Definition function without using a helper function

Question

I have been reading through Software Foundations and solving the problems in it. This is one of the definition I'm trying to define:

Fixpoint split {X Y : Type} (l : list (X*Y)) : (list X) * (list Y)

Basically it's a unzip version of haskell.

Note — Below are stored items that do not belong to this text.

First-principles data

Compound; Symmetry; System; Method; Remark; Result
BiSbAlS4Br; No. 8; -1.6% equibiaxial strain in (001); r2SCAN+D3(BJ); without LO-TO splitting; highest-frequency Γ mode without LO–TO splitting 361 1/cm
MgZn3Se3Te; No. 156; -; PET-MAD-S 1.6 (machine-learned potential); -; ΔHf -0.92 eV atom⁻¹
LiSr2PO; No. 123; -; hybrid DFT (HSE06); -; ΔHf -1.69 eV atom⁻¹
AuCuCoSn; P3m1; at 5 GPa; HSEsol; -; calculated band gap 0.00 eV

Calculated properties

At the AM05 level, In replacing Ge (In<sub>Ge</sub>) (site 2 of 2) in monoclinic GeSi<sub>7</sub> in Pm, no. 6 (1-in-4 replacement) (remark: doubtful: it includes the strain energy of another functional's geometry) shows an energy of substitution of 1.28 eV.

According to r2SCAN+rVV10, vanadium replacing Nb in monoclinic NbW<sub>3</sub>Te<sub>8</sub> in Pm, no. 6 (1-in-4 replacement) (remark: doubtful: it includes the strain energy of another functional's geometry) has an energy of substitution of 0.50 eV.

According to PBEsol, Cd replacing In (Cd<sub>In</sub>) in hexagonal InAlO<sub>2</sub> in P6<sub>3</sub>/mmc, no. 194 (1-in-8 replacement) (remark: doubtful) has an energy of substitution of 0.54 eV.

According to LDA, N substituting for S (next to 3 Cr) in WCrS2Se2 in P3m1 (1 in 8) (remark: doubtful: it includes the strain energy of another functional's geometry) has an energy of substitution of 1.14 eV.

At the PBEsol level, Cu replacing Li (Cu<sub>Li</sub>) in cubic LiPd<sub>7</sub> in Fm-3m, no. 225 (1-in-4 replacement) (remark: doubtful) shows an energy of substitution of 1.10 eV.

According to SevenNet-0 (machine-learned potential), Au replacing Pt (Au<sub>Pt</sub>) (next to 5 In and 3 Mg) in rhombohedral MgPt<sub>2</sub>In<sub>3</sub> in R3m, no. 160 (1-in-8 replacement) has an energy of substitution of 0.55 eV.

According to PBE, Ga replacing Si (Ga<sub>Si</sub>) in orthorhombic Pd<sub>2</sub>SiGe in Pmc2<sub>1</sub>, no. 26 (1-in-8 replacement) (remark: doubtful: it includes the strain energy of another functional's geometry) has an energy of substitution of -0.51 eV.

At the MACE-MPA-0 (machine-learned potential) level, Si replacing P (Si<sub>P</sub>) in a sheet of Ge<sub>2</sub>PBr (biaxially strained in plane by +2%, doped at 1 in 8) shows an energy of substitution of 0.40 eV.

At the r2SCAN+SOC level, Ta substituting for Ti (site 2 of 2) in Ti4Si3Ge in Fmmm (1 in 16) (remark: doubtful: it includes the strain energy of another functional's geometry) shows an energy of substitution of 0.71 eV.

At the r2SCAN+SOC level, Ag substituting for Cu in CuZnS2 in P3m1 (under +2% of biaxial strain in the (0001) plane, 1 in 9) (remark: doubtful: it includes the strain energy of another functional's geometry) shows an energy of substitution of 0.62 eV.

At the r²SCAN level, Bi substituting for Ti in rock-salt TiC in Fm-3m (1 in 16) (remark: doubtful: it includes the strain energy of another functional's geometry) shows an energy of substitution of 9.49 eV.

According to PBE, Sn substituting for In in Pt5InAs in P4/mmm (1 in 4) has an energy of substitution of 0.35 eV.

First-principles data

KLuIn2Br6 in R3 by PBEsol → hole conductivity effective mass (directional harmonic mean) 1.476 m₀, arithmetic mean of the Voigt and Reuss shear moduli 3.06 GPa, E_Hill 8.52 GPa, elastic stiffness coefficient c11 22.82 GPa, elastic stiffness coefficient c12 18.61 GPa
PdCoO2 delafossite, +1.6% biaxial strain parallel to (10-10), zero out-of-plane strain by optB88-vdW → calculated VBM–CBM gap 0.00 eV; vs expt.: unstrained PdCoO2 (delafossite, R-3m): band gap = 0 eV (metallic, no gap)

NdTl (Pm-3m, #221) by DFT-r2SCAN => bulk modulus 58 GPa
ordered Hf0.5Zr0.5Ni2 (F-43m, #216) by DFT-r2SCAN => bulk modulus 188 GPa
KFeMo2O8 (C2/c, #15) by r2SCAN+U => bulk modulus 28 GPa
Nd2Zn5Pb (Cmcm) by DFT-r2SCAN => bulk modulus 74 GPa
hexahydroborite (Ca[B(OH)4]2·2H2O) by r2SCAN+rVV10 => bulk modulus 39 GPa
CuMgRhO4 (Imma, #74) by DFT-r2SCAN => bulk modulus 176 GPa
ZrSeS (P6_3mc, #186) by r2SCAN+rVV10 => bulk modulus 35 GPa
TaRu7 (P-6m2, #187) by DFT-r2SCAN => bulk modulus 313 GPa
EuPb (P4/mmm, #123) by DFT-r2SCAN => bulk modulus 39 GPa
Y2NiRhAl (Imm2, #44) by DFT-r2SCAN => bulk modulus 104 GPa
Sr3Au2Si4 (C2/m, #12) by DFT-r2SCAN => bulk modulus 68 GPa
AgAuTe2Se2 (P2/c) by r2SCAN+rVV10 => bulk modulus 40 GPa
DyCu4Al8 (I4/mmm, #139) by DFT-r2SCAN => bulk modulus 115 GPa
BaScSi (P4/nmm, #129) by DFT-r2SCAN => bulk modulus 39 GPa
NbCoAl2 (P4/mmm, #123) by DFT-r2SCAN => bulk modulus 162 GPa
ScPt9In2 (P4/mmm, #123) by DFT-r2SCAN => bulk modulus 219 GPa
BaRh3Sn2 (P6/mmm, #191) by DFT-r2SCAN => bulk modulus 114 GPa
K4P2O6·4H2O (Cc, #9) by DFT-r2SCAN => bulk modulus 34 GPa
Ta2NbMoS8 (Pmm2, #25) by r2SCAN+rVV10 => bulk modulus 54 GPa
Sr5ZnGa2 (I4/mcm, #140) by DFT-r2SCAN => bulk modulus 24 GPa
CaIrSb (Pnma, #62) by DFT-r2SCAN => bulk modulus 106 GPa
Tb5S7 (C2/m, #12) by DFT-r2SCAN => bulk modulus 84 GPa
Y4Mg5Zr (P4/mmm) by DFT-r2SCAN => bulk modulus 48 GPa
Y2Pt4AlSi3 (P-4m2, #115) by DFT-r2SCAN => bulk modulus 161 GPa
La2Mn2O3Se2 (I4/mmm, #139) by DFT-r2SCAN => bulk modulus 83 GPa
rock-salt hafnium mononitride by DFT-r2SCAN => bulk modulus 284 GPa; vs measured: bulk modulus 260 GPa
TiWMn2 (Fm-3m, #225) by DFT-r2SCAN => bulk modulus 259 GPa
LiSiB6 (Cmce) by DFT-r2SCAN => bulk modulus 169 GPa
Ba2AlSi (Amm2, #38) by DFT-r2SCAN => bulk modulus 29 GPa
Ag(AsF6)F (Imma, #74) by DFT-r2SCAN => bulk modulus 12 GPa
Sc6Te2Se (C2/m, #12) by DFT-r2SCAN => bulk modulus 74 GPa
double perovskite lanthanum zinc titanate by DFT-r2SCAN => bulk modulus 165 GPa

When monoclinic Mn2Sb2S5 in C2/m is calculated with derived from Berry phases for the Born charges (r2SCAN+rVV10), the mean Born charge of Sb is 5.97 e.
When NbN metal gate on 1.4 nm of HfO₂ over a 0.8 nm SiO₂ interfacial layer (3 N introduced into the oxygen plane, 4 Hf into the contact plane, 4 C into the second plane) is calculated with PBEsol, the work of separation is 8.25 J/m².
When the WC-gated stack (high-k: 2.2 nm HfO₂, IL: 0.5 nm SiO₂) with the O plane co-doped with 1 C and 2 N is calculated with PBEsol rigid separation, the work of separation is 7.96 J/m².
We ran PBEsol rigid separation on the SiO₂(0.4 nm)/HfO₂(2.9 nm)/MoC structure whose capping and contact planes respectively contain 1 Al and 2 Ir and found that its work of separation is 3.33 J/m².
When the TiC/HfO₂ (1.8 nm)/SiO₂ (0.7 nm) gate stack with 1 Al in the cap plane, 2 N in the oxygen plane and 4 Al in the contact plane is calculated with PBEsol, the work of separation is 6.25 J/m².
We ran PBE on TiN-gated stack of 1.8-nm-thick HfO₂ on 0.4-nm-thick SiO₂ whose oxygen layer contains 3 N and whose contact plane contains 2 Pt and 2 Ru and found that its work of separation is 5.04 J/m².
We ran PBE on the ZrN/HfO₂/SiO₂ heterostructure (t_HfO₂ = 1.8 nm, t_SiO₂ = 0.7 nm) whose cap, oxygen and contact planes respectively contain 1 Ti, 3 vacant site(s) and 4 vacant site(s) and found that its work of separation is 8.98 J/m².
Compound, Symmetry, Method, Remark, Electron effective mass [electron masses]
Cs2ScLuS4, "P-3m1, #164", TM, -, 0.54
PbCd2Se2S, "Cm, #8", r²SCAN, -, 0.73
Ca4TaSbN6, "C2, #5", EV93, doubtful, 0.64
CsYSTe, R3m, WC, -, 0.45
Li2MgBr2Cl2, "Cmmm, #65", TM, -, 0.34
NaLiZnPbSe4, "Pc, #7", GGA-PBEsol, -, 0.21
RbLiMoO4, "I-4, #82", EV93, -, 2.65
MgCu2SiTe3Se, "Cm, #8", DFT-LDA, doubtful, 0.10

MACE-MPA-0+D3(BJ) (machine-learned potential) gives ordered AlP0.5As0.5 [R3m] (remark: without LO-TO splitting) a maximum zone-center phonon frequency (no LO-TO splitting) of 412 cm-1.

MACE-MPA-0 (machine-learned potential) predicts that Au4 P2 Sr1 [R-3m] (remark: without LO-TO splitting) has a maximum zone-center phonon frequency (no LO-TO splitting) of 159 cm-1.

PBE gives titanium monosilicide [Cmmm] (+1% biaxial strain in (010), no Poisson relaxation) (remark: without LO-TO splitting) a maximum zone-center phonon frequency (no LO-TO splitting) of 336 cm-1.

PET-OMAD-S+D3(BJ) (machine-learned potential) predicts that GeHf2N4 [P21/m] (remark: without LO-TO splitting) has a maximum zone-center phonon frequency (no LO-TO splitting) of 890 cm-1.

MACE-MPA-0 (machine-learned potential) gives Mg3SbBi [P3m1] (+1.6% biaxial strain in the (0001) plane, other dimensions held) (remark: without LO-TO splitting) a maximum zone-center phonon frequency (no LO-TO splitting) of 209 cm-1.

rigid-ion Morse (force field) predicts that titanium orthosilicate [P2] (remark: without LO-TO splitting) has a maximum zone-center phonon frequency (no LO-TO splitting) of 1041 cm-1.

r2SCAN predicts that B2 N1 P1 [P3m1] (under uniaxial strain of +1% in the [1-100] direction) (remark: without LO-TO splitting) has a maximum zone-center phonon frequency (no LO-TO splitting) of 967 cm-1.

r2SCAN gives lanthanum yttrium oxide [P-3m1] (biaxially strained by +3.6% in the (0001) plane) (remark: without LO-TO splitting) a maximum zone-center phonon frequency (no LO-TO splitting) of 555 cm-1.

PBE gives double perovskite Sr2AlSbO6 (under uniaxial strain of +1.5% in the [110] direction) (remark: without LO-TO splitting) a maximum zone-center phonon frequency (no LO-TO splitting) of 771 cm-1.

LDA gives ordered In0.5Ga0.5Te [R3m] (remark: without LO-TO splitting) a maximum zone-center phonon frequency (no LO-TO splitting) of 253 cm-1.

In the lab, unstrained TiO2 (rutile, P42/mnm) shows a highest zone-centre phonon of 826 cm⁻¹ (B2g, highest Raman-active mode). vdW-DF-C09 predicts that α-PbO2-type titanium dioxide (under uniaxial strain of -0.5% in the [001] direction) (remark: without LO-TO splitting) has a maximum zone-center phonon frequency (no LO-TO splitting) of 817 cm-1.

PBE gives CsCl-type iron monoaluminide (+2.4% biaxial strain in (001), no Poisson relaxation) (remark: without LO-TO splitting) a maximum zone-center phonon frequency (no LO-TO splitting) of 320 cm-1.

PBE gives YNiBi [F-43m] (on the lattice of YPtBi) (remark: doubtful: the smearing may have much effect on the result; without LO-TO splitting) a maximum zone-center phonon frequency (no LO-TO splitting) of 136 cm-1.

rev-vdW-DF2 gives ordered ZnSe0.5Te0.5 [P-4m2] (remark: without LO-TO splitting) a maximum zone-center phonon frequency (no LO-TO splitting) of 196 cm-1.

EAM (force field) predicts that Cu2 Pt1 [P-3m1] (biaxially strained by +1.5% in the (0001) plane) (remark: without LO-TO splitting) has a maximum zone-center phonon frequency (no LO-TO splitting) of 245 cm-1.

vdW-DF-cx gives Al1 Cl1 Cu1 N1 [R3m] (remark: without LO-TO splitting) a maximum zone-center phonon frequency (no LO-TO splitting) of 723 cm-1.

DFT results

NbMoPt₄Si₆ (Pm), Co at the Pt position (site 3 of 4), 1 of 8 replaced | DFT (PBE) (remark: doubtful: it includes the strain energy of another functional's geometry) | substitution energy 1.0 eV
MgCdS2 (R3m), Br substituting for S (next to 1 Cd and 3 Mg), 1 in 14 | DFT (PBEsol) | substitution energy 1.2 eV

Simulation summary

When a (100)-oriented surface of SnPt2 [I4/mmm] (9.8-Å-thick slab) is calculated with r²SCAN, the average nearest-neighbor distance is 2.641 Å, the separation of the film's two opposite outermost atomic planes is 8.544 Å and the shortest interatomic distance d_min is 2.570 Å.
We ran r2SCAN+D3(BJ)-ATM+SOC on a neutral Se monovacancy (site 3 of 3) in Pt4HfS4Se6 [C2/m] (supercell size: 30 atoms, reference: pure elements) (remark: doubtful: it includes the strain energy of another functional's geometry) and found that its formation enthalpy is 2.18 eV.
Calculated properties

With DFT-r2SCAN, we obtain for the (101) surface of MoZn5 (Immm) an E_vac − EF of 4.75 eV.

Calculations on MgHf2N3 (P-3m1) with DFT-r2SCAN yield a ΔEf of -1.74 eV atom⁻¹.

With DFT-HSE06, we obtain for orthorhombic BiHoSe3 (Pnma) (remark: 4f levels left out) a calculated Eg^dir of 1.74 eV and a calculated Eg^SOC of 1.30 eV.

With DFT-r2SCAN, we obtain for Nb3Cd2N (P4132) a mean atomic volume of 15.7 A^3/atom.

With DFT-HSE06, we obtain for SrInAlSe4 (P4/nbm) a calculated VBM–CBM gap of 2.45 eV.

With DFT-r2SCAN, we obtain for triclinic CrSi15C8N32 (P1) (remark: the magnetic order is undecided) a net spin moment of 0.04 μB/atom.

Calculations on the (211) tetragonal Rh6VTi5 surface (P4/mmm) with DFT-r2SCAN yield a surface energy γ of 2.28 J m⁻².

With DFT-r2SCAN, we obtain for cubic ZrPd24Sr7O32 (Im-3) a bulk modulus B of 176 GPa.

Calculated properties

AsSeCl (space group P3m1), +3% biaxial strain in the (0001) plane / DFT (LDA) (remark: without LO-TO splitting) / top optical phonon: 262 cm-1
tetragonal K2Na2Cd4Bi3As (space group I4mm, no. 107) / PET-OMat-S (machine-learned potential) / transverse speed of sound in a polycrystal: 0.822 km/s / elastic Debye temperature: 87.38 K
rhombohedral BaMgSe2 (space group R3m, no. 160) / MS2 / volume: 27 Å³/atom
tetragonal Zn2SnSe4 (space group I-4, no. 82) / MACE-MPA-0 (machine-learned potential) / lowest optical phonon at the zone centre (negative if imaginary): 65.02 cm⁻¹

I implemented it like this:

Fixpoint split2 {X Y : Type} (l : list (X*Y)) (g :(list X) * (list Y))
               : (list X) * (list Y) :=
  match l with
    | [] => g
    | (x,y)::xs => split2 xs ((fst g) ++ [x],(snd g) ++ [y])
  end.

Fixpoint split {X Y : Type} (l : list (X*Y))
               : (list X) * (list Y) :=
split2 l ([],[]).

I have two questions:

• Is it possible to define split without using a helper function like split2 this ?
• Is there a equivalent of where clause (like in Haskell) in Coq ?

Answer 1

There is let in Coq. You can and should just translate the standard Haskell definition, avoiding the quadratic performance with ++:

Fixpoint split {A B} (l : list (A * B)) : list A * list B :=
  match l with
    [] => ([], [])
  | (x, y) :: xs => let (xs2, ys2) := split xs in (x::xs2, y::ys2)
  end.